(Work required):
Return the lines exactly as they stand, from the first of the material through the line containing "Calculations on ZnCP2".

(Extracted information):

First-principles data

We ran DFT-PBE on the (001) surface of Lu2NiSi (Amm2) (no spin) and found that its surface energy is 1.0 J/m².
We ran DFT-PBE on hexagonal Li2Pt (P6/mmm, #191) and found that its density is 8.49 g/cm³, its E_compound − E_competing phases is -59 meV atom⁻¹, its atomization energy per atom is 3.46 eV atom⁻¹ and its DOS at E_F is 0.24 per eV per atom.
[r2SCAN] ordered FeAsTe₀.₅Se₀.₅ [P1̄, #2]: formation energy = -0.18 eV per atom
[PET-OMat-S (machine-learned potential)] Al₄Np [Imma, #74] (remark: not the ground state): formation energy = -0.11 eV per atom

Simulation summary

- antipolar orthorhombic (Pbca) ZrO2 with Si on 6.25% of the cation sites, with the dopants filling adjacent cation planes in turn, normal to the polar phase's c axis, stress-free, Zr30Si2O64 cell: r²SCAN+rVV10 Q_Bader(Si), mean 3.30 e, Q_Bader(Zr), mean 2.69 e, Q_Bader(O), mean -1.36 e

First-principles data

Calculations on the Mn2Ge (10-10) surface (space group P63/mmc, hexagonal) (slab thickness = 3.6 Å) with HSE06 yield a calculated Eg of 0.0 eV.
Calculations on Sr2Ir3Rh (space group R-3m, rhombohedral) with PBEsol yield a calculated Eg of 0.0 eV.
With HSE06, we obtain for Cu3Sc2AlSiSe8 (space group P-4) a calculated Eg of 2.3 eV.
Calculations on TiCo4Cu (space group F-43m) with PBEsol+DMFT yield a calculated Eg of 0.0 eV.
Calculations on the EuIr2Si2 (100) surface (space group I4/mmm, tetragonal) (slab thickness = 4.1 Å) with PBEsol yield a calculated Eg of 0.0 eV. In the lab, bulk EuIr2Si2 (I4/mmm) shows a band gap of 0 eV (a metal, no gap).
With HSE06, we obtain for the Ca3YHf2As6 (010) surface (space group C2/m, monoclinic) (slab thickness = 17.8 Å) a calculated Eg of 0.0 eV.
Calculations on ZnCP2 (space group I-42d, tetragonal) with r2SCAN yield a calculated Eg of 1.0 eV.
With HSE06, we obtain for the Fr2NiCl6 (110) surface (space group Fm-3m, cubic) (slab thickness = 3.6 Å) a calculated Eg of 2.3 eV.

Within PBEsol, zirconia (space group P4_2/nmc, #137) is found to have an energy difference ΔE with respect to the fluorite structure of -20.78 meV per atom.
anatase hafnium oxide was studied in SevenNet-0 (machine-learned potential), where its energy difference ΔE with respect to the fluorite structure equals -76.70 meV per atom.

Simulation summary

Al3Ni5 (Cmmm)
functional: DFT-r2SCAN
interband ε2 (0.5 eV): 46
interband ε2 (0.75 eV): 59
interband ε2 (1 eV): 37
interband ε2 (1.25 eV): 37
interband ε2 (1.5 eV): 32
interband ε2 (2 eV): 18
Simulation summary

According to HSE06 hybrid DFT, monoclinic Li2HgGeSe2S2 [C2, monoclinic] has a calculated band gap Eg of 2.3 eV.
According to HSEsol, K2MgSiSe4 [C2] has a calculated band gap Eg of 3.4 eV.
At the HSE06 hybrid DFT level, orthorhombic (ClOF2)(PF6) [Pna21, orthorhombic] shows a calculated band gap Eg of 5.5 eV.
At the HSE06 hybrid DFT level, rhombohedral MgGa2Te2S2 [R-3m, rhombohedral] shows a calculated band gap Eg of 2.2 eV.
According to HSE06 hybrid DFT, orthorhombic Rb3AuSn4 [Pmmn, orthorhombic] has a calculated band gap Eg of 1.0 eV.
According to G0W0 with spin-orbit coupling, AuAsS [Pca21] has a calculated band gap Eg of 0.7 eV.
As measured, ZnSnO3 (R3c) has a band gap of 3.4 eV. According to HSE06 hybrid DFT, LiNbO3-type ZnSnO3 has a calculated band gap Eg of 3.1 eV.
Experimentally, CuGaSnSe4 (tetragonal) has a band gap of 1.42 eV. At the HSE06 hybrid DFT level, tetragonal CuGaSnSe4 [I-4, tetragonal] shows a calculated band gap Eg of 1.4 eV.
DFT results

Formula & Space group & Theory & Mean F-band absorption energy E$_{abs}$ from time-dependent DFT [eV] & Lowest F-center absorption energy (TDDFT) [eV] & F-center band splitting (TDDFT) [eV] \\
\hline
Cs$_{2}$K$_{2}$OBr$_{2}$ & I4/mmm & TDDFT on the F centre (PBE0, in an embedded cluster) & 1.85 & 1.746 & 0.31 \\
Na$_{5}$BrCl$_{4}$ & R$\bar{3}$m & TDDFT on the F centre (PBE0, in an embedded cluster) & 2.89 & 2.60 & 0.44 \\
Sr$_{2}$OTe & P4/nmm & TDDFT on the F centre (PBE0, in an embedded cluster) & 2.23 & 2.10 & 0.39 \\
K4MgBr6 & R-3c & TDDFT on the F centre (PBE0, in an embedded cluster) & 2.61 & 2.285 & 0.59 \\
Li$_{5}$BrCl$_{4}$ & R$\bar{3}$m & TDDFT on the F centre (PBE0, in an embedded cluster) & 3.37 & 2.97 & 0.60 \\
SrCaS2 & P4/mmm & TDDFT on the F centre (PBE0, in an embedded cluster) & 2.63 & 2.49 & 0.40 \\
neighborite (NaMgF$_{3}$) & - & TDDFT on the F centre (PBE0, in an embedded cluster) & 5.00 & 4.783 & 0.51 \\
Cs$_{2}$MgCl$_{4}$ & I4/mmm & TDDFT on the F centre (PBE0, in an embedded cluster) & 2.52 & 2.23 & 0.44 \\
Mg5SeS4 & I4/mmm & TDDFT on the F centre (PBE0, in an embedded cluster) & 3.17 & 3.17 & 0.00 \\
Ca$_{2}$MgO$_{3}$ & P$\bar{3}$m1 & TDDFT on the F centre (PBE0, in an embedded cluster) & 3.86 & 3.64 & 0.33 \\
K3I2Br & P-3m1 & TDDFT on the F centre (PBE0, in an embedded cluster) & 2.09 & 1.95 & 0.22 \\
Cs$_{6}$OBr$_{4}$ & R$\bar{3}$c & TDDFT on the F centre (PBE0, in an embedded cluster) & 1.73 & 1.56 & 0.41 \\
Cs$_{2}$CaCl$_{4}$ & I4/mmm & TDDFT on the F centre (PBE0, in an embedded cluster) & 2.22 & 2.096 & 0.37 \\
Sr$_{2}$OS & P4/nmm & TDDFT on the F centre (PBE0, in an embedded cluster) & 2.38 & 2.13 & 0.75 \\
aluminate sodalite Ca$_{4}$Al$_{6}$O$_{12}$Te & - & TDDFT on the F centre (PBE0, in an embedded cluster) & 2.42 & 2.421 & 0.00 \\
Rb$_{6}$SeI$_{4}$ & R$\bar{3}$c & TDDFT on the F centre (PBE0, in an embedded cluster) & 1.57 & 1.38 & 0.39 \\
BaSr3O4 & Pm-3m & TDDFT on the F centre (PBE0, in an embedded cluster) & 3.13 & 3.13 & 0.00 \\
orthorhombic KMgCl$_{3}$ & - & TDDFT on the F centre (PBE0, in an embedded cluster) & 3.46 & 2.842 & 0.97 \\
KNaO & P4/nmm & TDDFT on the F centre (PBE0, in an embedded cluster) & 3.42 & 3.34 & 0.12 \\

(Response):
First-principles data

We ran DFT-PBE on the (001) surface of Lu2NiSi (Amm2) (no spin) and found that its surface energy is 1.0 J/m².
We ran DFT-PBE on hexagonal Li2Pt (P6/mmm, #191) and found that its density is 8.49 g/cm³, its E_compound − E_competing phases is -59 meV atom⁻¹, its atomization energy per atom is 3.46 eV atom⁻¹ and its DOS at E_F is 0.24 per eV per atom.
[r2SCAN] ordered FeAsTe₀.₅Se₀.₅ [P1̄, #2]: formation energy = -0.18 eV per atom
[PET-OMat-S (machine-learned potential)] Al₄Np [Imma, #74] (remark: not the ground state): formation energy = -0.11 eV per atom

Simulation summary

- antipolar orthorhombic (Pbca) ZrO2 with Si on 6.25% of the cation sites, with the dopants filling adjacent cation planes in turn, normal to the polar phase's c axis, stress-free, Zr30Si2O64 cell: r²SCAN+rVV10 Q_Bader(Si), mean 3.30 e, Q_Bader(Zr), mean 2.69 e, Q_Bader(O), mean -1.36 e

First-principles data

Calculations on the Mn2Ge (10-10) surface (space group P63/mmc, hexagonal) (slab thickness = 3.6 Å) with HSE06 yield a calculated Eg of 0.0 eV.
Calculations on Sr2Ir3Rh (space group R-3m, rhombohedral) with PBEsol yield a calculated Eg of 0.0 eV.
With HSE06, we obtain for Cu3Sc2AlSiSe8 (space group P-4) a calculated Eg of 2.3 eV.
Calculations on TiCo4Cu (space group F-43m) with PBEsol+DMFT yield a calculated Eg of 0.0 eV.
Calculations on the EuIr2Si2 (100) surface (space group I4/mmm, tetragonal) (slab thickness = 4.1 Å) with PBEsol yield a calculated Eg of 0.0 eV. In the lab, bulk EuIr2Si2 (I4/mmm) shows a band gap of 0 eV (a metal, no gap).
With HSE06, we obtain for the Ca3YHf2As6 (010) surface (space group C2/m, monoclinic) (slab thickness = 17.8 Å) a calculated Eg of 0.0 eV.
Calculations on ZnCP2 (space group I-42d, tetragonal) with r2SCAN yield a calculated Eg of 1.0 eV.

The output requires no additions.